Even if Priscilla is slow to realise her predicament, the world around her is not. Coppola orchestrates crowd scenes very deliberately to this effect; there is a constant stream of extras staring in the back of frames, while every other supporting character is seen at some time to whisper a variation of: “she’s just a little girl”. This extends to the design of the film too. Early sequences block Spaeny in the same frame as Elvis’ many adoring teenage fans, rendering her indistinguishable among those who should be her peers. Even Priscilla’s costuming early on - all pastel creams and pinks to begin with - is a match for the furniture at Graceland. Priscilla is not a subtle film, never risking the chance that we could forget Priscilla’s status as a prisoner first, partner second.
The elephant in the room through this extended critique is of course Baz Luhrmann’s Elvis, in which Austin Butler portrayed Elvis as every bit the same victim to Colonel Tom Parker (Tom Hanks) as Priscilla is to Elvis here. Notably, the Colonel never appears in Priscilla, though he is acknowledged, and even present unheard on the other end of phone lines throughout the film. Often, Priscilla will make a suggestion to Elvis which goes ignored, only to be acted upon once the omnipotent Colonel gives him the same order. Watching the films back-to-back only cements Priscilla’s position at the very bottom of the pecking order.

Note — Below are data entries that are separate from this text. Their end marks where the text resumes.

Relaxed structures: GaAs0.6875P0.3125/Hg0.1875Zn0.375Cd0.125Mg0.3125S on GaAs(110)

Each layer is strained to the substrate's lattice, and an alloy is one quasirandom cell.

Bulk Hg0.1875Zn0.375Cd0.125Mg0.3125S, strained in its (110) plane (2 Cd, 3 Hg, 5 Mg, 16 S and 6 Zn atoms), relaxed in r2SCAN+rVV10:
32
Lattice="7.9917 0 0 0 11.302 0 0 0 7.8864" pbc="T T T"
S 1.996 4.429 0.989
S 5.992 4.47 1.009
Zn 4.004 5.713 1.005
Zn 7.975 5.717 1.001
S 5.856 9.754 0.988
S 2.134 9.9 1.05
Zn 4.023 11.245 0.989
Hg 7.94 11.221 1.006
S 3.957 1.371 2.836
Cd 5.983 2.849 2.928
Mg 2.053 2.911 2.931
S 7.926 7.091 2.893
Mg 2 8.394 2.929
Zn 5.962 8.392 2.942
S 0.079 1.468 3.044
S 4.038 7.031 2.963
S 1.919 9.843 4.845
S 2.078 4.347 4.93
S 5.929 4.404 4.902
Mg 0 5.686 4.909
Zn 4.009 5.701 4.913
S 6.037 9.692 4.93
Cd 4.016 11.225 4.919
Mg 7.947 11.241 4.931
S 0.093 1.442 6.84
Mg 2.052 2.913 6.932
Hg 5.983 2.867 6.926
S 4.114 6.964 6.897
Hg 2.006 8.376 6.913
Zn 5.962 8.409 6.918
S 3.942 1.347 7.014
S 7.852 7.023 6.96

A superlattice of the two layers (22 As, 4 Cd, 32 Ga, 6 Hg, 10 Mg, 10 P, 32 S and 12 Zn atoms), relaxed in r2SCAN:
128
Lattice="7.9917 0 0 0 11.302 0 0 0 31.463" pbc="T T T"
As 1.983 4.335 0.912
P 5.981 9.933 0.927
Ga 4.073 0.035 0.995
Ga 7.9 0.029 1.006
Ga 0.027 5.771 1.033
Ga 3.95 5.756 1.013
As 1.995 10.069 1.134
As 5.99 4.437 1.166
As 3.999 1.522 2.938
Ga 1.996 2.966 2.923
As 7.978 1.519 2.961
As 3.993 7.253 2.969
As 7.987 7.266 2.962
Ga 5.988 8.699 2.961
Ga 5.986 2.934 3.056
Ga 1.995 8.66 3.099
Ga 3.996 0.065 4.918
As 1.996 4.369 4.932
Ga 7.988 5.793 4.915
P 5.989 10.034 4.94
Ga 7.986 0.086 4.971
As 5.992 4.388 4.993
Ga 3.996 5.817 4.97
P 1.999 10.045 5.001
As 4.004 1.528 6.877
P 7.981 1.521 6.874
Ga 1.949 2.899 6.89
Ga 6.041 2.91 6.917
P 4.001 7.241 6.874
As 7.987 7.244 6.874
Ga 2.044 8.609 6.884
Ga 5.949 8.642 6.885
Ga 4.045 0.091 8.844
Ga 7.944 0.116 8.783
As 1.999 4.383 8.842
Ga 0.001 5.809 8.849
Ga 3.995 5.838 8.795
P 5.995 10.029 8.838
As 5.993 4.39 8.858
As 1.997 10.04 8.859
As 4.008 1.514 10.823
As 7.982 1.514 10.791
Ga 2.004 2.933 10.817
Ga 5.99 2.95 10.827
As 7.987 7.25 10.822
As 4.004 7.26 10.805
Ga 6.003 8.702 10.832
Ga 1.993 8.668 10.878
Ga -0.001 0.09 12.797
Ga 4.001 0.082 12.806
As 2.01 4.391 12.786
As 5.989 4.4 12.777
Ga 0.001 5.806 12.788
Ga 4.002 5.833 12.794
P 2.005 10.045 12.815
P 5.992 10.033 12.828
P 0.004 1.606 14.625
Ga 2.06 8.539 14.647
Ga 2.008 2.895 14.717
Ga 5.997 2.893 14.677
P 3.994 7.165 14.731
Ga 5.944 8.52 14.692
As 4.009 1.463 14.814
As 0.014 7.191 14.773
Hg 7.966 0.033 16.498
S 5.996 4.312 16.546
S 2.004 4.273 16.645
Zn 0.001 5.638 16.627
Zn 4.003 5.689 16.573
S 2.111 9.781 16.622
S 5.894 9.722 16.742
Zn 4.014 11.184 16.671
Cd 5.978 2.717 18.536
Mg 2.006 8.242 18.521
S 3.936 1.249 18.563
Mg 2.024 2.76 18.62
S 4.046 6.877 18.624
S 7.931 6.929 18.586
Zn 5.971 8.246 18.627
S 0.067 1.33 18.752
S 1.921 9.681 20.448
S 5.941 4.259 20.526
S 2.075 4.212 20.592
Mg 0.006 5.55 20.6
Zn 4.016 5.55 20.575
S 6.04 9.543 20.612
Cd 4.014 11.069 20.616
Mg 7.954 11.083 20.606
S 0.101 1.274 22.521
Hg 5.993 2.708 22.543
Hg 2.014 8.235 22.533
Mg 2.039 2.767 22.579
S 4.117 6.809 22.56
S 7.858 6.878 22.636
Zn 5.964 8.256 22.592
S 3.934 1.21 22.688
S 1.996 4.272 24.518
S 6.001 4.295 24.538
Zn 4.015 5.544 24.548
S 5.859 9.611 24.54
Zn 4.02 11.103 24.547
Zn 7.976 5.556 24.553
S 2.142 9.738 24.579
Hg 7.954 11.071 24.595
S 3.941 1.236 26.385
S 7.936 6.934 26.437
Mg 2.019 8.22 26.45
Cd 5.978 2.703 26.487
Mg 2.035 2.773 26.456
S 4.048 6.858 26.509
Zn 5.966 8.226 26.475
S 0.079 1.322 26.639
S 2.063 4.213 28.444
S 6.037 9.533 28.444
S 1.911 9.652 28.365
Cd 4.002 11.029 28.425
S 5.944 4.258 28.458
Zn 4.021 5.548 28.483
Mg 7.987 5.567 28.47
Mg 7.95 11.048 28.484
Mg 1.996 2.699 30.368
S 4.102 6.926 30.436
S 0.027 1.212 30.456
S 3.972 1.251 30.474
S 7.854 6.959 30.499
Zn 5.972 8.415 30.544
Hg 6.009 2.899 30.645
Hg 2.002 8.47 30.657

That isn’t the only reason why these films could work as a double bill, indeed are far more similar than one might expect. From a craft perspective, the outrageous excess of Luhrmann’s film is used to portray Elvis’ life as a whirlwind the likes of which he can’t quite keep up with has a lot in common with how Priscilla regards his bride, with its blindingly bright grade, pop song covers and more glamorous clothes than any closet could bear.
The pair also share a challenge as they approach their third act endgames. Put simply, both films come on so strong that by the time their crescendos hit a climax, there isn’t a whole lot left to say. In Priscilla, the mythology of Elvis has been so thoroughly dismantled by the hour mark that there is little left to show of their private lives. What we get are more scenes of Elvis leaning on his cigarette-puffing buddies instead of his pregnant wife and threatening to send her home to her parents, yet outside of Priscilla’s ultimate decision to divorce him, there is little that Coppola can do to give a sense of escalation to proceedings. Elvis is always a boogeyman, never sympathetic and rarely pitiful, which means the relationship hinges entirely on Priscilla’s choice of moment to leave him. It results in some slight burnout towards the film’s end, despite being just over 100 minutes long, though when the moment comes for Priscilla’s inevitable turn, Spaeny rises to the occasion with a bravely quiet performance of defiance.
Priscilla is a neat jewel in the crown of Sofia Coppola’s filmography. It is yet another story of an imbalanced relationship with push-and-pull dynamics, though in this case she has gone for the throat of perhaps the most extreme case in pop culture history. The results are those of relentless and unforgiving anger; Coppola’s fury at the beloved status of ‘Elvis The Icon’ is palpable, while Spaeny’s performance of a girl’s blissful ignorance melting into fear and spite makes for a downright horrifying accompaniment. If the film is repetitive at times, it is only because Coppola’s tunnel-vision allows for no stray threads or subplots, just a ruthlessly direct condemnation of who was once the most loved man in the world, and an offered shoulder of support for the woman who survived him.
Reviewed at the Venice Film Festival.